The stock market seems overpriced. You don’t earn beans on bond yields these days. Gold scares you. As for savings accounts: Forget about it. The monthly interest will barely buy a cup of coffee
Where can you put that nest egg of yours to work?
For many savvy investors, the answer is residential real estate. It offers a number of ways to gain financial advantage.
Investment properties always account for a significant number of transactions and last year was no exception. Investors bought some 1.09 million homes in 2015, according to estimates from the National Association of Realtors. That represented a rise of 7% from the year before.
A combination of trends have spurred investment buying. The strengthening economy has led to an increase in household formation, which had lagged during the recession. That jump in young consumers looking to rent or buy a home has put pressure on housing supplies, according to Lawrence Yun, NAR’s chief economist.
“Steadily increasing home prices and strong rental demand appear to be giving more individual investors assurance that purchasing real estate will diversify their portfolios and generate additional income if they decide to rent out the home,” he said.
Homes selling in the lower price ranges are especially attractive for investors, according to Doug Duncan, chief economist for Fannie Mae, the government run mortgage company.
“Builders are not building new homes in that [low price] space,” he said. “The rental market is good.”

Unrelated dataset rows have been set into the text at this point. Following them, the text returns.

# Surrogate-model predictions for known or invented materials

| Crystal | Method | Remark | Work of interfacial separation [J/m²] |
|---|---|---|---|
| monoclinic SrBiO₃(011)/cubic CdTe(100), lattice match 2 | ML-r2SCAN+rVV10 | this method failed a lab check | 0.8 |
| hexagonal close-packed Os(101̄1)/tetragonal Ga₂Te₅(121) | ML-r2SCAN+rVV10 | this method failed a lab check | 2.7 |
| trigonal AlPO₄(101̄0)/ReO3-type ScF₃(110) | ML-r2SCAN+rVV10 | this method failed a lab check | 1.3 |
| P-4m2 AlInAs2(001) [zincblende (100)] on P63/mmc AgAlO2(10-10) | ML-r2SCAN+rVV10 | this method failed a lab check | 0.7 |
| Pm-3m TiTc(110) on I-43m Pd16S7(110) | ML-r2SCAN+rVV10 | this method failed a lab check | 4.0 |
| Fddd BaAu2P4(001) on R-3m PtCoO2(0001) | ML-r2SCAN+rVV10 | this method failed a lab check | 4.2 |
| rhombohedral KLuS₂(0001)/rhombohedral double perovskite Ba₂BiSbO₆(0001) | ML-r2SCAN+rVV10 | this method failed a lab check | 1.0 |
| α-Co₂Si(100)/tetragonal Sr₂TiO₄(001) | ML-r2SCAN+rVV10 | this method failed a lab check | 1.8 |
| tetragonal Mn₂Au(110)/tetragonal MnF₂(101) | ML-r2SCAN+rVV10 | this method failed a lab check | 1.0 |
| Fm-3m Al(111) on I4/mmm WSi2(110) | ML-r2SCAN+rVV10 | this method failed a lab check | 3.0 |
| hexagonal WB₂(0001)/As₄P₅(001) [I4/m] | ML-r2SCAN+rVV10 | this method failed a lab check | 3.4 |
| cubic MgAl₂O₄(110)/cubic SiGe(110), lattice match 2 | ML-r2SCAN+rVV10 | this method failed a lab check | 1.5 |
| orthorhombic RuP₂(101)/fcc Cu(110), lattice match 3 | ML-r2SCAN+rVV10 | this method failed a lab check | 2.9 |
| cubic YSb(100)/tetragonal CuAl₂(110) | ML-r2SCAN+rVV10 | this method failed a lab check | 1.3 |
| hexagonal MoTe₂(0001)/stannite-type Cu₂CdGeTe₄(001) | ML-r2SCAN+rVV10 | this method failed a lab check | 0.3 |
| cubic Sc₄C₃(110)/spinel MgSc₂S₄(110) | ML-r2SCAN+rVV10 | this method failed a lab check | 1.9 |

Estimates, from a fitted model

For each compound: ML-estimated H_V [GPa]; ML-estimated rigidity [GPa]; ML-estimated mean atomic volume [Å³]; ML-estimated Debye temperature θ_D [K]; ML-estimated highest phonon frequency [THz]
La2Ni21B6 is 10, 82, 11.0, 423, 17.2
AlB2Ti2 is 13, 143, 11.5, 827, 22.8
B6Mn23 is 12, 111, 10.3, 544, 17.9
Au0.1Ti0.9C0.93 is 27, 168, 10.6, 805, 21.5
PbSiTm is 2.4, 32.4, 23, 213, 9.32
Er2S7Sn2 is 3.3, 33.2, 22, 281, 10.7
Cu1.1Pt0.83Pd0.133Eu0.007Bi0.97S2.96 is 1.5, 22.5, 20, 212, 10.4
Sb2Sr2Yb is 2.5, 23.8, 34, 197, 4.53
BaSiS3 is 2.2, 15.4, 26, 238, 18.4
HfN5NbNiTaTi is 16, 150, 10.5, 538, 20.2
B2Ni5Si is 11, 88, 9.6, 470, 19.5
La2Zn3S6 is 2.6, 32.8, 21, 300, 10.9
Co1.3Cr0.7FeGe (Fm-3m) is 6.6, 80, 11.8, 391, 8.12
La3Ni6P5 is 6.0, 65, 15.6, 409, 9.74
Fe0.92Ni0.08As (Pnma) is 6.9, 80, 13.9, 410, 9.50
Ag2NCl0.3F0.7O3 is 0.67, 7.4, 14.0, 163, 38.6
According to ML-DFT-r2SCAN, Ca2LaY3Ni18 in R-3m has a plasma frequency of 2.53 eV.
According to ML-DFT-r2SCAN, Sr₃Y₂Cd₃ in F222 has a plasma frequency of 2.25 eV.
According to ML-DFT-r2SCAN, Ta₂Ti₆VGe₃N₄ in P4/nmm has a plasma frequency of 3.26 eV.
According to ML-DFT-r2SCAN, Zr₆CuIn₂ in P6̄2m has a plasma frequency of 3.38 eV.
At the ML-DFT-r2SCAN level, ZrAuZnGa in Pmmm shows a plasma frequency of 5.22 eV.
At the ML-DFT-r2SCAN level, Mg2FeAg2B in P2/c shows a plasma frequency of 3.19 eV.
At the ML-DFT-r2SCAN level, MgIr₂Cu in Fm3̄m shows a plasma frequency of 7.14 eV.
At the ML-DFT-r2SCAN level, CrPd₂Cu in P4/mmm shows a plasma frequency of 4.26 eV.
At the ML-DFT-r2SCAN level, Ca8GaSn2 in C2/m shows a plasma frequency of 1.77 eV.
According to ML-DFT-r2SCAN, Lu₈IrSn₂ in C2/m has a plasma frequency of 1.93 eV.
According to ML-DFT-r2SCAN, Ta₄Pb₇AuC₄ in P1 has a plasma frequency of 4.01 eV.
At the ML-DFT-r2SCAN level, Sc₆Ti₂BiN₅ in P3̄m1 shows a plasma frequency of 3.01 eV.
At the ML-DFT-r2SCAN level, YCu₁₁Al in C2/m shows a plasma frequency of 5.15 eV.
According to ML-DFT-r2SCAN, LiSn₂ in Fd3̄m has a plasma frequency of 7.01 eV.
At the ML-DFT-r2SCAN level, Ta₃Pt₇ in C2/m shows a plasma frequency of 2.77 eV.
At the ML-DFT-r2SCAN level, La₂Ni₂Ga in P4/mbm shows a plasma frequency of 3.55 eV.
Neural-network predictions for materials that may not exist (not calculations):

[ML-HSE06] orthorhombic Hf2GeN4 (Cmmm): predicted energy band gap = 0.8 eV
[ML-HSEsol] rhombohedral SrMgCl4 (R-3): predicted energy band gap = 6.6 eV
[ML-HSE06] Ge(SeO4)2 (P-1): predicted energy band gap = 4.6 eV
[ML-HSE06] monoclinic BaZnF4 (P21/c): predicted energy band gap = 7.2 eV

# A fitted model's guesses (not first-principles results)

[ML-r2SCAN meta-GGA] Mg in Ag at 900 K: free energy of segregation to grain boundaries = -0.1 eV
[an ML model of the study of adsorption in HSE06 (starting from r²SCAN's structures)] NiPd5As4 in C2/m, (1 0 0)-oriented surface: adsorption energy of CO by HSE06 = -0.7 eV
[ML-r2SCAN meta-GGA] CeNd2Os2 in Immm (remark: 4f levels left out): estimated band gap = 0.0 eV
[ML-r²SCAN+rVV10] a-Al0.51Hf0.35Zr0.14O1.143N0.402 (remark: a learned potential made the glass): formation energy = -2.9 eV/atom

crystal; symmetry; system; theory; remark; result
Ba₂ScO₄; I4/mmm; -; ML-r²SCAN; -; Drude plasma energy ħΩ_p 1.58 eV
SrSnSe3; Pnma; (103) surface, from the bulk band edges; ML-HSE; -; ionization potential (IP) 5.63 eV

Too, investors know there is some hangover from the foreclosure crisis in many local markets. Banks repossessed nearly 30,000 homes in July, according to ATTOM Data Solutions, which has been compiling foreclosure information for a decade. These properties are often badly in need of some tender loving care and the banks usually price them low to sell quickly. Investors target these listings to search for particularly good deals.
Hold or flip?
Real estate investors run the gamut from large corporations and private equity groups to moms and pops. Many of the latter own or buy just one or two investment properties at a time. Whatever the size of the operations, investors pursue two main strategies: buy-and-hold and flipping.

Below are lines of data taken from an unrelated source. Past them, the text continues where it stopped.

Values estimated by a neural network for known or invented materials.

the interface between Al3Sc(111) and Ti-terminated CaTiO3(010) was studied in ML-r²SCAN+rVV10 with HSE06 band edges, where its n-SBH equals 0.2 eV.
Cu3La(321) surface (Pm-3m, cubic) was studied in ML-DFT (r2SCAN), where its work function Φ equals 2.8 eV.
Within ML-DFT (r2SCAN), W in Al at 900 K is found to have an intergranular segregation free energy of -0.3 eV.
Within ML-r²SCAN+rVV10, InCu3BaS4(110) surface (Ama2, orthorhombic) (from the bulk band edges) is found to have an E_vac − E_VBM of 4.5 eV.
MgSb2O6 (P321, trigonal) was studied in ML-r²SCAN+U, where its electron band mass equals 0.3 m0.
CdAg5Si (Pnnm, orthorhombic) was studied in ML-DFT (r2SCAN) (remark: without LO-TO splitting), where its highest optical phonon frequency at Γ equals 288 1/cm.
Li2NaAsS4 (I-42m, tetragonal) was studied in ML-HSEsol (remark: without LO-TO splitting), where its highest optical phonon frequency at Γ equals 443 1/cm.
In2Si2Ag3Te2P3S4 (P1, triclinic) was studied in ML-hybrid DFT (HSE06), where its estimated electronic band gap equals 1.5 eV.
Within ML-r²SCAN+rVV10, the interface between Ce(001) and Ti-terminated Ti2SnC(0001) (remark: this method failed a lab check) is found to have an ideal work of separation of 3.1 J m⁻².
The interchange of one Sb atom and one S atom in CrSb3Se3S3 (R3m, rhombohedral) (charge: 0) was studied in ML-r²SCAN+rVV10, where its close anti-site pair energy equals 1.3 eV.
Within ML-DFT (r2SCAN), InCoFe2N (P4/mmm, tetragonal) (remark: without LO-TO splitting) is found to have a highest optical phonon frequency at Γ of 579 1/cm.
Within ML-r²SCAN with HSE06 band edges, TaCr2 on GaN(000-1) (remark: this method failed a lab check) is found to have an n-SBH of 0.7 eV.
KSbO3/LaSc0.5Y0.5O3 on KTaO3(001) was studied in an ML model of a dielectric-dependent hybrid+SOC (remark: this method failed a lab check), where its valence band step from LaSc0.5Y0.5O3 to KSbO3 equals -0.4 eV.
Within ML-DFT (r2SCAN), the interface between largely disordered TiHf and amorphous HfO2, with 7 O/nm² at the interface (remark: a learned potential made the glass; this method failed a lab check) is found to have an effective work function of 3.6 eV.
Within ML-r²SCAN+rVV10, an α-BaCu2S2(100)/antifluorite K2Te(111) stack (remark: this method failed a lab check) is found to have an ideal work of separation of 0.8 J m⁻².
Within ML-r²SCAN+rVV10, Na2MgSnSe4 (I-42m) (remark: without LO-TO splitting) is found to have a highest optical phonon frequency at Γ of 291 1/cm.
AlFeLa4 (C2/c, monoclinic) was studied in ML-DFT (r2SCAN), where its intraband plasma frequency equals 1.9 eV.
Within ML-DFT (r2SCAN), Ru3Ir on amorphous HfO2 (remark: a learned potential made the glass) is found to have an unrelaxed Wad of 2.1 J m⁻².
Within ML-HSEsol, Ca2Ge (I-43m) is found to have an optical permittivity ε_opt of 13.
Within ML-r²SCAN+rVV10 on a learned potential's paths, K vacancy migration in BiKCs2 (P63/mmc, hexagonal) (ion charge: 3, path: the easiest) is found to have an activation energy for migration of 0.5 eV.
Within ML-hybrid DFT (HSE06), a N dopant on an O site in Al4La2O9 (Pbam, orthorhombic) (remark: further charges may be stable) is found to have an ε(0/−) − Ev of 2.1 eV.
Within an ML model of a learned potential, amorphous Ge9Se91 is found to have a volumetric mass density of 4.0 g/cm^3.
AlMg2AgS4 (I-42m, tetragonal) was studied in ML-DFT (r2SCAN), where its orientation-averaged linear expansion coefficient α(300 K) equals 6 ×10⁻⁶ K⁻¹.
The (10-11) surface of LaSc(AsO4)2 (P-3m1) was studied in ML-DFT (r2SCAN), where its surface energy per unit area equals 0.7 J m⁻².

Estimates from a network trained on simulations for real and hypothetical materials.

monolayer GaTe in contact with Ni(100) by ML-r2SCAN+rVV10 with HSE06 band edges (remark: this method failed a lab check) => n-type SBH 0.76 eV
hexagonal ZrCoIn(11-21) slab (P-62m, No. 189) by ML-RPBE => RPBE adsorption energy of NH -0.83 eV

| formula | space group | theory | integrated intensity of the strongest infrared absorption band [km/mol] |
|---|---|---|---|
| NbPO5 | P212121 | ML-r2SCAN meta-GGA | 2197 |
| Ruddlesden-Popper K3Ni2F7 | - | ML-r2SCAN+U and HSE06 | 716 |
| Cs2LiCeI6 | Fm-3m | ML-r2SCAN+U and HSE06 | 720 |
| Ra2MnSe2F2 | P-4m2 | ML-r2SCAN and HSE06 | 485 |
| SnGe3F16 | Cm | ML-r2SCAN+rVV10 and r2SCAN | 570 |
| Ga2S3 | I41/amd | ML-r2SCAN meta-GGA | 568 |
| SrCaAc4O8 | R-3c | ML-r2SCAN meta-GGA | 3437 |
| SrLaAlTaO5N | Imm2 | ML-r2SCAN and HSE06 | 1802 |
| MgScHfTiO6 | R3 | ML-r2SCAN meta-GGA | 1854 |
| PSc2VO6 | P1 | ML-r2SCAN+U and HSE06 | 1395 |
| AgV2O6 | Cm | ML-r2SCAN+U and HSE06 | 5293 |
| CoGaCrO4 | Imma | ML-r2SCAN+U and HSE06 | 1067 |
| TaV2WO6 | R3 | ML-r2SCAN+U and HSE06 | 2631 |
| NaNH2 | I-4 | ML-r2SCAN meta-GGA | 277 |
| FeAl2F9 | P321 | ML-r2SCAN meta-GGA | 1347 |
| La2P4O13 | C2221 | ML-r2SCAN meta-GGA | 2623 |
| MgCoCl4·8H2O | P-1 | ML-r2SCAN meta-GGA | 5226 |
| HgCd2S3 | Cc | ML-r2SCAN+rVV10 and r2SCAN | 483 |
| Li5YS4 | Immm | ML-r2SCAN+rVV10 and r2SCAN | 1166 |
| Ta4Mn3S6O25 | C2/c | ML-r2SCAN+rVV10 and HSE06 | 4953 |
| BaSnO2 | P21/c | ML-r2SCAN meta-GGA | 670 |
| Ba2CeBiRhO7 | Pbam | ML-r2SCAN meta-GGA | 2302 |
| Sr2Zr3O8 | C2/m | ML-r2SCAN meta-GGA | 2797 |
| Cu5TaO6 | C2/c | ML-r2SCAN+U and HSE06 | 1730 |
| KNdTe4 | P4/nbm | ML-r2SCAN meta-GGA | 293 |
| RaTi5O11 | Pnma | ML-r2SCAN meta-GGA | 4170 |
| LiAlSi3O8 | P-1 | ML-r2SCAN meta-GGA | 1295 |
| Ba3MnSe3 | Cm | ML-r2SCAN and HSE06 | 223 |
| HoCuS2 | Pnma | ML-r2SCAN meta-GGA | 466 |
| BaTi3O8 | P21/m | ML-PBEsol+U | 2422 |
| Sr5CaSe6 | C2/m | ML-r2SCAN+rVV10 and r2SCAN | 595 |
| SrHfPd2F10 | R3m | ML-r2SCAN and HSE06 | 1119 |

ML-r²SCAN+rVV10 with HSE06 band edges predicts that a film of MnAs(10-10) (P6_3/mmc) on BaMg2As2(0001) (P-3m1) (remark: this method failed a lab check) has an electron barrier of 0.87 eV.
ML-r²SCAN+rVV10 with HSE06 band edges predicts that a film of Ag(110) (Fm-3m) on P2O5(100) (Pnma) (remark: this method failed a lab check) has an electron barrier of 0.64 eV.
Task: estimate the ML-r2SCAN result for a-Zn0.76W0.13Hf0.11O1.37 (remark: a learned potential made the glass).
Answer: static dielectric constant 15.1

Whichever one they use, Matthew Martinez, president of Beacon Hill Property Group of Miami, has a key piece of advice for those considering trying to become real estate tycoons: “Get in the game. The biggest mistake people make is doing nothing at all. They sit around and think about it, talk about it, and years go by, decades go by.”
It helps to have someone, a mentor, to help smooth over the rough patches with sound counsel and to point you to the resources you need at a price you can afford. They can show you how and where to find bargains, how to best market the property, and how to profitably manage it. The biggest factors in successful investing are how to buy right and how to control costs.

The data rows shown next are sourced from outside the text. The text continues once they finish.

Within ML-r²SCAN, the interface between RhIn and beryllium telluride (001) is found to have a specific interface energy γ_i of 0.79 J/m^2.

the interface between palladium hydride and zinc telluride (001) was studied in ML-r²SCAN, where its specific interface energy γ_i equals 0.23 J/m^2.

Within ML-r²SCAN, the interface between palladium monosilicide and Ga₂AsSb(110) is found to have a specific interface energy γ_i of 0.50 J/m^2.

Within ML-r²SCAN, Re2P on N-terminated diamond(111) is found to have a specific interface energy γ_i of 4.88 J/m^2.

the interface between Lu₃Si₅ and Cd₂SeTe(001) was studied in ML-r²SCAN, where its specific interface energy γ_i equals -0.30 J/m^2.

Within ML-r²SCAN, the interface between TiOs and AlGaN₂(0001) is found to have a specific interface energy γ_i of 1.95 J/m^2.

MnCoSi on 4H-SiC(0001) was studied in ML-r²SCAN, where its specific interface energy γ_i equals 3.34 J/m^2.

Within ML-r²SCAN, the interface between europium and germanium(111) is found to have a specific interface energy γ_i of -2.12 J/m^2.

the interface between Mg₂Er and zinc selenide (001) was studied in ML-r²SCAN, where its specific interface energy γ_i equals -1.47 J/m^2.

the interface between BeCu and indium phosphide (100) was studied in ML-r²SCAN, where its specific interface energy γ_i equals 1.07 J/m^2.

the interface between HfPd₃ and Ga₂AsP(110) was studied in ML-r²SCAN, where its specific interface energy γ_i equals 1.13 J/m^2.

Within ML-r²SCAN, the interface between hafnium diboride and AlGaN₂(000-1) is found to have a specific interface energy γ_i of 0.10 J/m^2.

IrGa on 6H-SiC(000-1) was studied in ML-r²SCAN, where its specific interface energy γ_i equals 0.99 J/m^2.

Within ML-r²SCAN, the interface between ruthenium diboride and zinc telluride (110) is found to have a specific interface energy γ_i of 1.55 J/m^2.

Within ML-r²SCAN, the interface between dititanium nitride and cadmium selenide (10-10) is found to have a specific interface energy γ_i of 0.40 J/m^2.

Within ML-r²SCAN, the interface between RuSb and SiGe(110) is found to have a specific interface energy γ_i of 0.11 J/m^2.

Within ML-r2SCAN+rVV10 with HSE06 band edges, Cu on Cd's site in Cu2CdSiSe4 [I-42m] (in the growth that favours it most) (remark: further charges may be stable) is found to have a formation energy with the Fermi level at midgap of 0.11 eV.

Within ML-r2SCAN with HSE06 band edges, N_O in MoV2O8 [Cm] (under the most favorable growth conditions for the defect) (remark: further charges may be stable) is found to have a formation energy with the Fermi level at midgap of 4.00 eV.

La on Ba's site in Ba2CaWO6 [I4/m] (in the growth that favours it most) was studied in ML-r2SCAN with HSE06 band edges (remark: further charges may be stable), where its formation energy with the Fermi level at midgap equals -1.03 eV.

V_Si in HfBaSi3O9 [P-6c2] (under the most favorable growth conditions for the defect) was studied in ML-r2SCAN with HSE06 band edges (remark: further charges may be stable), where its formation energy with the Fermi level at midgap equals 5.35 eV.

# Estimates from a network trained on simulations for known or invented materials (not calculations)

Compound & Space group & Theory & Electronic density of states at the Fermi level N(EF) [per eV per atom] \\
\hline
In₆SnZr₂ & Amm2, orthorhombic & ML-r2SCAN+rVV10 & 0.39 \\
Cu₂IrZn & Fm3̄m, cubic & ML-r2SCAN & 0.43 \\
Ca3InAsTe3 & Pm-3m & ML-r2SCAN+rVV10 & 0.21 \\
B₁₂Ga₇Si₂Ta₃ & Pbam, orthorhombic & ML-r2SCAN & 0.17 \\
Fe₂GePd & P2₁/m, monoclinic & ML-r2SCAN & 0.44 \\
GaIrNb₂Zr₂ & P6̄2m, hexagonal & ML-r2SCAN & 0.7 \\
Ca2NaSbAs & P21/m & ML-r2SCAN+rVV10 & 0.26 \\
C₄Hf₈O & P4̄m2, tetragonal & ML-r2SCAN & 0.38 \\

Martinez, who worked in business development for an Internet company at the time he began investing back in the early 2000s, was lucky enough to befriend a veteran real estate investor who was buying a unit in his Boston-area condominium complex. With the older man’s advice, Martinez was able to build more than $1 million in equity in just three years.
Buy where you live
Those were heady years for buying in the local market, with home values making double-digit annual gains. But profits can be made in hot markets and cold, according to Martinez. Investors, though, especially new ones, should be very careful about buying properties away from their home areas.
“Never chase opportunities in somebody else’s backyard,” he said.
It’s not just that it’s expensive to fly out to your property every time something needs your attention, it’s also much harder to know other markets as well as you know your own. To be successful, you have to be diligent about research and be on the lookout for opportunities, and that’s much easier to do in familiar territory.
And once you identify that opportunity, be prepared to act quickly and seize it. You’re not the only one looking for that chance.
Investors also have to realize that the market goes down as well as up. Many were caught up in the housing bust with properties they couldn’t sell for anywhere near what they paid for them. Transactional costs are also higher than in other investments such as stocks or bonds, so investors have to include those costs in their profit and loss calculations to figure if they are truly making a good return on their investments.